American assistance to Otpor and the 18 parties that ultimately ousted Milosevic is still a highly sensitive subject. But Paul B. McCarthy, an official with the Washington-based National Endowment for Democracy, is ready to divulge some details…

…McCarthy says, ”from August 1999 the dollars started to flow to Otpor pretty significantly.” Of the almost $3 million spent by his group in Serbia since September 1998, he says, ”Otpor was certainly the largest recipient.” The money went into Otpor accounts outside Serbia. At the same time, McCarthy held a series of meetings with the movement’s leaders in Podgorica, the capital of Montenegro, and in Szeged and Budapest in Hungary. Homen, at 28 one of Otpor’s senior members, was one of McCarthy’s interlocutors. ”We had a lot of financial help from Western nongovernmental organizations,” Homen says. ”And also some Western governmental organizations.”

The successful overthrow of the Serbian government by agents working on behalf of Washington served as a template for other, similar operations including the 2011 “Arab Spring” that has left North Africa and much of the Middle East ravaged by war, failed states, and human catastrophe.

In an April 2011 article also published by the New York Times titled, “U.S. Groups Helped Nurture Arab Uprisings,” it was stated:

A number of the groups and individuals directly involved in the revolts and reforms sweeping the region, including the April 6 Youth Movement in Egypt, the Bahrain Center for Human Rights and grass-roots activists like Entsar Qadhi, a youth leader in Yemen, received training and financing from groups like the International Republican Institute, the National Democratic Institute and Freedom House, a nonprofit human rights organization based in Washington.

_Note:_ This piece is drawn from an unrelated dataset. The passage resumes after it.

Properties predicted by machine learning for possibly hypothetical materials (not calculations)

Calculations on a CuCo$_2$S$_4$(110) slab [Fd$\bar{3}$m, No. 227] with ML-r2SCAN yield a workfunction of 5.46 eV. With ML-r2SCAN+rVV10, we obtain for Ge2TeMoS3 [P4/mbm] a G-modulus of 30.1 GPa. With ML-r2SCAN+rVV10, we obtain for Ga(010) on BeO(10−10) (wurtzite structure) (remark: this method failed a lab check) an interfacial cleavage energy of 0.38 J/m^2. Calculations on amorphous Zn86Si14 oxynitride with 50% N with ML-r2SCAN (remark: a learned potential made the glass) yield a static k value of 13.0. With ML-r2SCAN+rVV10, we obtain for L12 VIr$_3$ (111) covered by perovskite CaSnO$_3$ (001) (remark: this method failed a lab check) a work of separation (WoS) of 3.16 J/m^2. With ML-r2SCAN+rVV10 with HSE06 band edges, we obtain for I41/amd Sn(110) on P4/nmm ThOTe(001) (remark: this method failed a lab check) a Schottky barrier to the conduction band of -0.08 eV. With ML-r2SCAN with HSE06 band edges, we obtain for Sb on the Ba site in BaSb$_2$ [P2$_1$/c, No. 14] (remark: further charges may be stable) a (1+/0) thermodynamic transition level above the valence band edge of 0.41 eV. Calculations on a-GeSbSe (atomic ratio Ge:Sb:Se = 29:10:61) with ML-r2SCAN+D3 (remark: a learned potential made the glass) yield a per-atom formation energy of -0.18 eV atom⁻¹.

The article would also add, regarding the US National Endowment for Democracy (NED):

The Republican and Democratic institutes are loosely affiliated with the Republican and Democratic Parties. They were created by Congress and are financed through the National Endowment for Democracy, which was set up in 1983 to channel grants for promoting democracy in developing nations. The National Endowment receives about $100 million annually from Congress. Freedom House also gets the bulk of its money from the American government, mainly from the State Department.

Those participating in overthrowing their nation’s government with foreign aid are by definition traitors – and with Cambodia’s Kem Sokha and his entire Cambodia National Rescue Party (CNRP) implicated in and admitting to an identically foreign-organized conspiracy against their own nation as took place in Serbia and across the Arab World, it seems that charges of treason are more than warranted.

Readers should take note that nations targeted by US-engineered regime change – from Serbia to Ukraine, to Georgia, Libya, Syria, Afghanistan, Iraq, and Yemen – all have suffered immeasurably since. For the Cambodian government not to follow through with uprooting Sokha and the US networks built up across Cambodia to support foreign subversion, would be the height of irresponsibility, inviting nothing less than the same sort of destabilization and destruction in Cambodia still unfolding in other nations targeted by US political interference.

Kem Sokha’s eagerness to indenture himself – and were he come to power, his entire nation – to US interests is perhaps the greatest indicator that he in no way represents the sort of democratic progress he claims to be bringing to Cambodia. Democracy – a process primarily of self-determination – cannot exist if Cambodia’s future is being openly determined in Washington D.C. instead.